What the task requires:
Using the post on control flow in TensorFlow, explain in one or two sentences what determines which output a Switch operator forwards its input tensor to, and when a Switch is enabled for execution.

Selected text:
════════════════

Thursday, November 8, 2018

[Dynamic Control Flow] Whitepaper: Implementation of Control Flow in TensorFlow

In the following whitepaper, we can understand more dynamic control flow in details.
Whitepaper: Implementation of Control Flow in TensorFlow
http://download.tensorflow.org/paper/white_paper_tf_control_flow_implementation_2017_11_1.pdf




There are five basic element ops to perform the while loop function:
Switch : A Switch operator forwards the input tensor d to one of its outputs depending on the
boolean tensor of the control input p. A Switch is enabled for execution when both its inputs are
available.

Merge : A Merge operator forwards one of its available inputs to its output. A Merge is enabled
for execution when any of its inputs is available. It is unspecified which available input it outputs if there are multiple inputs available.

════════════════

Source data:
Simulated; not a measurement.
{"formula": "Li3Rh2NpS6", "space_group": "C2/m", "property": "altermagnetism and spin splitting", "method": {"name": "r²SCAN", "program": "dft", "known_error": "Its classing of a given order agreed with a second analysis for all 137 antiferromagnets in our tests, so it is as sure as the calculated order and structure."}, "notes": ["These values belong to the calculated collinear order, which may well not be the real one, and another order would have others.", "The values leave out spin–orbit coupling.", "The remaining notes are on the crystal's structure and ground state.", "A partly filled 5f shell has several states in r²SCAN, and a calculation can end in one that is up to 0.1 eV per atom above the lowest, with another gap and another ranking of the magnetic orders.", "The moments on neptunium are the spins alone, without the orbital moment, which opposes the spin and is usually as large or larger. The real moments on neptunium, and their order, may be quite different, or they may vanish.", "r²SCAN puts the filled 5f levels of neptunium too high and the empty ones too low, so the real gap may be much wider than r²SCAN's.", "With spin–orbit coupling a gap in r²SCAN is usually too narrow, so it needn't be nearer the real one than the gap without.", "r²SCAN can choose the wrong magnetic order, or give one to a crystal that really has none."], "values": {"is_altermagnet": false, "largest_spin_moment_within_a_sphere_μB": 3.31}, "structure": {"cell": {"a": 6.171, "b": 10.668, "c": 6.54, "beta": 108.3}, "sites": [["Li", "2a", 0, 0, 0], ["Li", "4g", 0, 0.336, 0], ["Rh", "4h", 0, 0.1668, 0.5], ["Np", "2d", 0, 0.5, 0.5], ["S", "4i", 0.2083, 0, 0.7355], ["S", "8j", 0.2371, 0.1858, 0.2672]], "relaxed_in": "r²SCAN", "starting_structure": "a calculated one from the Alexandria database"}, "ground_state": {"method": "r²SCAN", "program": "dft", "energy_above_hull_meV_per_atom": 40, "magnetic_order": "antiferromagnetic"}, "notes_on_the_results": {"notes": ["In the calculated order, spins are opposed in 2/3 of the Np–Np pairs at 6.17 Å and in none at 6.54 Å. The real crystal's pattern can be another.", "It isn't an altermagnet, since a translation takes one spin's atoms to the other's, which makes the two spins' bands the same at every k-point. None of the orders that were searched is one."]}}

════════════════

Exercise solution:
The output that receives the input tensor d depends on the boolean tensor of the control input p. A Switch is enabled for execution when both its inputs are available.